Work request:
Look for "neutral" in every line of the listing. Copy the lines that have it.
━━━━━ Records for this task ━━━━━
Relaxed structures: HgZn2S2Te

One point defect at a time was put into HgZn2S2Te: S-on-Te antisite; Hg vacancy; S-on-Hg antisite. The perfect cell has 24 atoms. Its lattice was held, and the atoms relaxed.

HgZn2S2Te (P3m1), relaxed in r2SCAN+D3(BJ)-ATM:
{"group": "P3m1", "cell": {"a": 4.095, "c": 10.052}, "sites": [["Hg", "1b", "1/3", "2/3", 0.6699], ["S", "1b", "1/3", "2/3", 0.9233], ["S", "1c", "2/3", "1/3", 0.5762], ["Te", "1a", 0, 0, 0.2473], ["Zn", "1a", 0, 0, 0.9859], ["Zn", "1c", "2/3", "1/3", 0.3475]]}

A neutral S-on-Te antisite in HgZn2S2Te (P3m1), 24-atom cell, relaxed in r2SCAN:
{"group": "P3m1", "cell": {"a": 8.226, "c": 10.09}, "sites": [["Hg", "1a", 0, 0, 0.6522], ["Hg", "3d", 0.0029, 0.5014, 0.6756], ["S", "1a", 0, 0, 0.9141], ["S", "1b", "1/3", "2/3", 0.2484], ["S", "1c", "2/3", "1/3", 0.5813], ["S", "3d", 0.004, 0.502, 0.9293], ["S", "3d", 0.1704, 0.3409, 0.5695], ["Te", "3d", 0.3322, 0.1661, 0.2491], ["Zn", "1b", "1/3", "2/3", 0.0069], ["Zn", "1c", "2/3", "1/3", 0.3504], ["Zn", "3d", 0.1792, 0.3584, 0.3381], ["Zn", "3d", 0.3305, 0.1653, 0.9874]]}

A neutral S-on-Te antisite in HgZn2S2Te (P3m1), 24-atom cell, relaxed in PBEsol:
{"group": "P3m1", "cell": {"a": 8.161, "c": 10.02}, "sites": [["Hg", "1c", "2/3", "1/3", 0.6537], ["Hg", "3d", 0.1651, 0.3303, 0.6751], ["S", "1a", 0, 0, 0.2481], ["S", "1b", "1/3", "2/3", 0.5821], ["S", "1c", "2/3", "1/3", 0.914], ["S", "3d", 0.1647, 0.3295, 0.9288], ["S", "3d", 0.3264, 0.1632, 0.5703], ["Te", "3d", 0.5007, 0.0013, 0.2489], ["Zn", "1a", 0, 0, 0.0063], ["Zn", "1b", "1/3", "2/3", 0.3511], ["Zn", "3d", 0.308, 0.154, 0.3386], ["Zn", "3d", 0.5012, 0.0023, 0.9867]]}

A neutral S-on-Te antisite in HgZn2S2Te (P3m1), 24-atom cell, relaxed in r2SCAN+D3(BJ)-ATM:
{"group": "P3m1", "cell": {"a": 8.19, "c": 10.052}, "sites": [["Hg", "1a", 0, 0, 0.652], ["Hg", "3d", 0.0029, 0.5015, 0.6761], ["S", "1a", 0, 0, 0.9139], ["S", "1b", "1/3", "2/3", 0.248], ["S", "1c", "2/3", "1/3", 0.5814], ["S", "3d", 0.004, 0.502, 0.9296], ["S", "3d", 0.1705, 0.341, 0.5694], ["Te", "3d", 0.3321, 0.1661, 0.2489], ["Zn", "1b", "1/3", "2/3", 0.0069], ["Zn", "1c", "2/3", "1/3", 0.3506], ["Zn", "3d", 0.1793, 0.3585, 0.338], ["Zn", "3d", 0.3304, 0.1652, 0.9871]]}

A neutral Hg vacancy in HgZn2S2Te (P3m1), 24-atom cell, relaxed in r2SCAN:
{"group": "P3m1", "cell": {"a": 8.226, "c": 10.09}, "sites": [["Hg", "3d", 0.0222, 0.5111, 0.6546], ["S", "1a", 0, 0, 0.9192], ["S", "1c", "2/3", "1/3", 0.5842], ["S", "3d", 0.0009, 0.5005, 0.9201], ["S", "3d", 0.1525, 0.305, 0.5876], ["Te", "1b", "1/3", "2/3", 0.2523], ["Te", "3d", 0.3334, 0.1667, 0.2465], ["Zn", "1b", "1/3", "2/3", 0.9777], ["Zn", "1c", "2/3", "1/3", 0.3608], ["Zn", "3d", 0.1653, 0.3307, 0.3657], ["Zn", "3d", 0.3237, 0.1618, 0.971]]}

A neutral Hg vacancy in HgZn2S2Te (P3m1), 24-atom cell, relaxed in PBEsol:
{"group": "P3m1", "cell": {"a": 8.161, "c": 10.02}, "sites": [["Hg", "3d", 0.0216, 0.5108, 0.6549], ["S", "1a", 0, 0, 0.9165], ["S", "1c", "2/3", "1/3", 0.5846], ["S", "3d", 0.0007, 0.5004, 0.9195], ["S", "3d", 0.1516, 0.3032, 0.5889], ["Te", "1b", "1/3", "2/3", 0.2513], ["Te", "3d", 0.3328, 0.1664, 0.2456], ["Zn", "1b", "1/3", "2/3", 0.9775], ["Zn", "1c", "2/3", "1/3", 0.3603], ["Zn", "3d", 0.1657, 0.3313, 0.3664], ["Zn", "3d", 0.3236, 0.1618, 0.9714]]}

A neutral Hg vacancy in HgZn2S2Te (P3m1), 24-atom cell, relaxed in r2SCAN+D3(BJ)-ATM:
{"group": "P3m1", "cell": {"a": 8.19, "c": 10.052}, "sites": [["Hg", "3d", 0.0232, 0.5116, 0.6542], ["S", "1a", 0, 0, 0.9169], ["S", "1c", "2/3", "1/3", 0.5841], ["S", "3d", 0.001, 0.5005, 0.9203], ["S", "3d", 0.151, 0.3019, 0.589], ["Te", "1b", "1/3", "2/3", 0.2532], ["Te", "3d", 0.333, 0.1665, 0.2458], ["Zn", "1b", "1/3", "2/3", 0.9782], ["Zn", "1c", "2/3", "1/3", 0.3604], ["Zn", "3d", 0.165, 0.3299, 0.3666], ["Zn", "3d", 0.3237, 0.1618, 0.97]]}

A neutral S-on-Hg antisite in HgZn2S2Te (P3m1), 24-atom cell, spin-polarized, relaxed in r2SCAN:
24
Lattice="8.2263 0 0 -4.1131 7.1242 0 0 0 10.0897" pbc="T T T"
Te 2.001 3.536 2.347
Te 4.142 0.02 2.47
Te 6.097 3.584 2.48
Te 4.091 7.058 2.48
Zn 2.041 1.175 3.505
Zn -0.025 4.749 3.51
Zn 6.201 1.211 3.606
Zn 4.001 4.69 3.598
S 1.914 1.244 5.761
S -0.029 4.597 5.766
S 6.423 1.337 5.864
S 4.013 4.698 5.859
Hg 4.136 2.125 6.403
Hg -2.044 5.949 6.387
Hg 1.839 6.089 6.4
S 0.787 2.811 8.27
S 4.142 2.349 9.175
S -2.075 5.936 9.193
S 2.038 5.982 9.173
S -0.537 2.072 9.55
Zn 2.34 3.733 9.782
Zn 4.107 0.004 9.892
Zn 5.913 3.689 9.909
Zn 4.081 6.848 9.91

A neutral S-on-Hg antisite in HgZn2S2Te (P3m1), 24-atom cell, spin-polarized, relaxed in PBEsol:
24
Lattice="8.1606 0 0 -4.0803 7.0673 0 0 0 10.0197" pbc="T T T"
Te 1.98 3.505 2.304
Te 4.099 0.014 2.452
Te 6.042 3.555 2.457
Te 4.055 6.997 2.457
Zn 2.018 1.172 3.49
Zn -0.022 4.7 3.496
Zn 6.142 1.196 3.58
Zn 3.955 4.645 3.573
S 1.901 1.248 5.74
S -0.015 4.554 5.746
S 6.381 1.331 5.822
S 3.997 4.67 5.824
Hg 4.116 2.134 6.385
Hg -2.006 5.914 6.366
Hg 1.854 6.038 6.383
S 0.759 2.775 8.155
S 4.108 2.318 9.095
S -2.066 5.886 9.114
S 2.01 5.94 9.093
S -0.49 2.081 9.564
Zn 2.29 3.685 9.659
Zn 5.869 3.647 9.834
Zn 4.038 6.804 9.835
Zn -0.019 7.065 9.818

A neutral S-on-Hg antisite in HgZn2S2Te (P3m1), 24-atom cell, spin-polarized, relaxed in r2SCAN+D3(BJ)-ATM:
24
Lattice="8.1897 0 0 -4.0949 7.0925 0 0 0 10.0524" pbc="T T T"
Te 1.988 3.518 2.329
Te 4.128 0.022 2.463
Te 6.066 3.57 2.469
Te 4.072 7.022 2.468
Zn 2.031 1.169 3.491
Zn -0.025 4.726 3.497
Zn 6.181 1.21 3.602
Zn 3.976 4.665 3.592
S 1.897 1.242 5.741
S -0.03 4.567 5.748
S 3.987 4.673 5.847
S 6.414 1.341 5.854
Hg 4.121 2.106 6.386
Hg -2.038 5.921 6.368
Hg 1.824 6.069 6.383
S 0.782 2.797 8.222
S 4.125 2.336 9.139
S 2.026 5.959 9.137
S -2.061 5.913 9.155
S -0.528 2.067 9.52
Zn 2.326 3.715 9.734
Zn 4.089 0.004 9.854
Zn 5.892 3.673 9.868
Zn 4.064 6.823 9.868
━━━━━
Answer space:
A neutral S-on-Te antisite in HgZn2S2Te (P3m1), 24-atom cell, relaxed in r2SCAN:
A neutral S-on-Te antisite in HgZn2S2Te (P3m1), 24-atom cell, relaxed in PBEsol:
A neutral S-on-Te antisite in HgZn2S2Te (P3m1), 24-atom cell, relaxed in r2SCAN+D3(BJ)-ATM:
A neutral Hg vacancy in HgZn2S2Te (P3m1), 24-atom cell, relaxed in r2SCAN:
A neutral Hg vacancy in HgZn2S2Te (P3m1), 24-atom cell, relaxed in PBEsol:
A neutral Hg vacancy in HgZn2S2Te (P3m1), 24-atom cell, relaxed in r2SCAN+D3(BJ)-ATM:
A neutral S-on-Hg antisite in HgZn2S2Te (P3m1), 24-atom cell, spin-polarized, relaxed in r2SCAN:
A neutral S-on-Hg antisite in HgZn2S2Te (P3m1), 24-atom cell, spin-polarized, relaxed in PBEsol:
A neutral S-on-Hg antisite in HgZn2S2Te (P3m1), 24-atom cell, spin-polarized, relaxed in r2SCAN+D3(BJ)-ATM:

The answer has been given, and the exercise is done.